> [Task objective]
Copy nothing from the entries below except the lines from the one containing "refractive index at 589 nm (across c): 3.65" through the one containing "refractive index at 589 nm (along b): 1.73", and copy those exactly.

.....

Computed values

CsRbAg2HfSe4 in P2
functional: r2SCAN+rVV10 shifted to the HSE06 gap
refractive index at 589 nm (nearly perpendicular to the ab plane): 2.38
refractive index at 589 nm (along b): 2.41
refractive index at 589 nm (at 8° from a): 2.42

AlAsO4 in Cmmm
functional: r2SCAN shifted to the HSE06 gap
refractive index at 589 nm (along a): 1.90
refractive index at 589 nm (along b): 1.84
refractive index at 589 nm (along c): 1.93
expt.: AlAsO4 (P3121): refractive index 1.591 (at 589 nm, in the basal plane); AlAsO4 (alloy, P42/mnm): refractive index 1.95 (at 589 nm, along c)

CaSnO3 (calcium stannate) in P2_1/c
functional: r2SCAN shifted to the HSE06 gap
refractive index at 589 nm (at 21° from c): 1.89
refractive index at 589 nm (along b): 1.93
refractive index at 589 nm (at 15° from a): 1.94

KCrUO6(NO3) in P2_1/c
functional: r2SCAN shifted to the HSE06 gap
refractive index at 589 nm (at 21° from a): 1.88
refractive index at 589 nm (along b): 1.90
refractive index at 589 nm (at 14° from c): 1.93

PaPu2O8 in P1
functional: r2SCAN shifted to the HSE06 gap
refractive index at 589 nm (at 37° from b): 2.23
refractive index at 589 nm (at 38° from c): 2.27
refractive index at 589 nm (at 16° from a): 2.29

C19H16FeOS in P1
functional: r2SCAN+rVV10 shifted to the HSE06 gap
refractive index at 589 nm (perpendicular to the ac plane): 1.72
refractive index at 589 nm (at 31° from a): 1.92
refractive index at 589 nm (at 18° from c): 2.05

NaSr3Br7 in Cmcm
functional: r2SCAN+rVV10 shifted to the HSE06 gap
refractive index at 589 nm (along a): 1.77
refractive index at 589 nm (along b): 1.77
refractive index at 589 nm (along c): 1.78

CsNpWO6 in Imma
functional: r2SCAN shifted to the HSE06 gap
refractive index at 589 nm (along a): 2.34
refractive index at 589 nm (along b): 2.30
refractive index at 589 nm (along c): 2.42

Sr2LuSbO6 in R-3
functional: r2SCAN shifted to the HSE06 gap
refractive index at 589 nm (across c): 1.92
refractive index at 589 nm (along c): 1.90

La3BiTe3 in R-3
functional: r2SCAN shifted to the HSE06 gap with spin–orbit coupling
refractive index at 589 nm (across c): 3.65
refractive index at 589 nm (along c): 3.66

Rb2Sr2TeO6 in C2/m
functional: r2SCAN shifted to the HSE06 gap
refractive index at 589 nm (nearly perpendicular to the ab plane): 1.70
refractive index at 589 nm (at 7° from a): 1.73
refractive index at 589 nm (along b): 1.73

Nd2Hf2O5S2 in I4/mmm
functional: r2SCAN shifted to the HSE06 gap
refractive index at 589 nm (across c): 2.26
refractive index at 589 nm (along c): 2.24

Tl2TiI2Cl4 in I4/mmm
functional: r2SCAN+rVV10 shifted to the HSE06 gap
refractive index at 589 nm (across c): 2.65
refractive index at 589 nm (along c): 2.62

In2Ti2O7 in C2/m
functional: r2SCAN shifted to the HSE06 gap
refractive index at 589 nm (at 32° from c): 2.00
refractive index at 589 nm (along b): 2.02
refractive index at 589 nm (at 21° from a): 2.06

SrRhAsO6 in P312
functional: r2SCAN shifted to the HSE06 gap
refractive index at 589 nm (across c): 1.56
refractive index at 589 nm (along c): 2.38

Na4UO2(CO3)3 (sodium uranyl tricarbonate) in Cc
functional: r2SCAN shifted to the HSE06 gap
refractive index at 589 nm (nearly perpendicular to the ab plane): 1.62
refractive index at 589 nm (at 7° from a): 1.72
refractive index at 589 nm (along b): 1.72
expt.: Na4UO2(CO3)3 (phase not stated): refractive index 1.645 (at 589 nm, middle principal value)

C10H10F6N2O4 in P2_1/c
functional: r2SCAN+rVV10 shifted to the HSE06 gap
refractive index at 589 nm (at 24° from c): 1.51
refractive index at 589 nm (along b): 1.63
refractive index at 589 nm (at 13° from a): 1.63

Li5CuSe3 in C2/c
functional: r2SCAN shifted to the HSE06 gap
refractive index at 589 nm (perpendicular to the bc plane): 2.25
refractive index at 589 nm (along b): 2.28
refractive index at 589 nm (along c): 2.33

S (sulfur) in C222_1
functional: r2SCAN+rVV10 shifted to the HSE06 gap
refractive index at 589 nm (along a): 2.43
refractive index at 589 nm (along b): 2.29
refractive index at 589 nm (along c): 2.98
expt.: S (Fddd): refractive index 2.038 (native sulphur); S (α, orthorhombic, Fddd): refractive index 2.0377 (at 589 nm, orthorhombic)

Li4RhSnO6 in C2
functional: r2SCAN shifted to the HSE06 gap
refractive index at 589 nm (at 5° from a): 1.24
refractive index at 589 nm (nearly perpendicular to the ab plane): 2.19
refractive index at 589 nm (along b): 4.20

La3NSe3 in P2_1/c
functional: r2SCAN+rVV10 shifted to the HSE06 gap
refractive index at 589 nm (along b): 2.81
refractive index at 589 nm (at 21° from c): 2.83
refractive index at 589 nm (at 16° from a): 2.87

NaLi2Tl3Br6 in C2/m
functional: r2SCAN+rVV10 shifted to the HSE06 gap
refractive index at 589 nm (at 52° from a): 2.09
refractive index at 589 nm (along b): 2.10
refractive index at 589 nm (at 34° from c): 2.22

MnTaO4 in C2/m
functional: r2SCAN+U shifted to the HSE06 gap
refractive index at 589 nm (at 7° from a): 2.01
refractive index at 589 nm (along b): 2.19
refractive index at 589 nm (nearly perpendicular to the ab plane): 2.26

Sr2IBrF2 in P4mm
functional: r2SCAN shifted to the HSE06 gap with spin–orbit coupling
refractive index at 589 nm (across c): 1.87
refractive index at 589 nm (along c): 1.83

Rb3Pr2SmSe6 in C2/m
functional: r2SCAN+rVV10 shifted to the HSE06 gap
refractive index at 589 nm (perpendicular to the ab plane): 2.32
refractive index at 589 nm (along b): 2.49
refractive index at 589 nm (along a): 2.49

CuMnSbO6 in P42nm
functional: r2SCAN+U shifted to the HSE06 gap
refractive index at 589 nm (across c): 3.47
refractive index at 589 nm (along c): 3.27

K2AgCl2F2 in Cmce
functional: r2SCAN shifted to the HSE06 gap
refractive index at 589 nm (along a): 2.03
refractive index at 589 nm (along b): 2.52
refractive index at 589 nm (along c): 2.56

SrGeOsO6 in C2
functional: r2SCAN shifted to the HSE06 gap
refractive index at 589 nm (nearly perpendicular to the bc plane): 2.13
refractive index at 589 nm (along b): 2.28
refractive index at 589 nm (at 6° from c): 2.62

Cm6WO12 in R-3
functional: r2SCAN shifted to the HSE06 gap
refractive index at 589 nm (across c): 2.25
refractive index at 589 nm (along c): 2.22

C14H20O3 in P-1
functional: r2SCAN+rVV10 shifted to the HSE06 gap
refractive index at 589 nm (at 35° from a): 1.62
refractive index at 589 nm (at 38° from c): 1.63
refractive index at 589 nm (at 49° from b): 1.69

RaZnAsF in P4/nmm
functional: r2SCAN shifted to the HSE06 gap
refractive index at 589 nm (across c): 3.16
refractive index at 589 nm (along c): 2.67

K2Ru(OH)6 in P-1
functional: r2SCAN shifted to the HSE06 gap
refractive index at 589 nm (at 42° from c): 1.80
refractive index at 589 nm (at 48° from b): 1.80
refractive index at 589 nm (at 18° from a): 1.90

.....

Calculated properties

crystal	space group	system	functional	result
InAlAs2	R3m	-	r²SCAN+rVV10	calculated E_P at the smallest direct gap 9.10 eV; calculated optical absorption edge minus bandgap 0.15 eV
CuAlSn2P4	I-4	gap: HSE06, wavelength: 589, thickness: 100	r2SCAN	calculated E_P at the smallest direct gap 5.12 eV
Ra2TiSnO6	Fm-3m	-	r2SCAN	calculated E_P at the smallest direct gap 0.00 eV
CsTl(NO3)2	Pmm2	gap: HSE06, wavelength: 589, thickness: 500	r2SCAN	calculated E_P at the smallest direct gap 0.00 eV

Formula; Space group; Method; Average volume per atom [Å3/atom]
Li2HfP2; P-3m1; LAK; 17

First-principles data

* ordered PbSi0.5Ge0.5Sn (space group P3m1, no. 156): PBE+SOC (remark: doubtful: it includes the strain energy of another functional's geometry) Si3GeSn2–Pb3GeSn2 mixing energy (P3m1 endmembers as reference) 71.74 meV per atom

.....

> [Answer]
refractive index at 589 nm (across c): 3.65
refractive index at 589 nm (along c): 3.66

Rb2Sr2TeO6 in C2/m
functional: r2SCAN shifted to the HSE06 gap
refractive index at 589 nm (nearly perpendicular to the ab plane): 1.70
refractive index at 589 nm (at 7° from a): 1.73
refractive index at 589 nm (along b): 1.73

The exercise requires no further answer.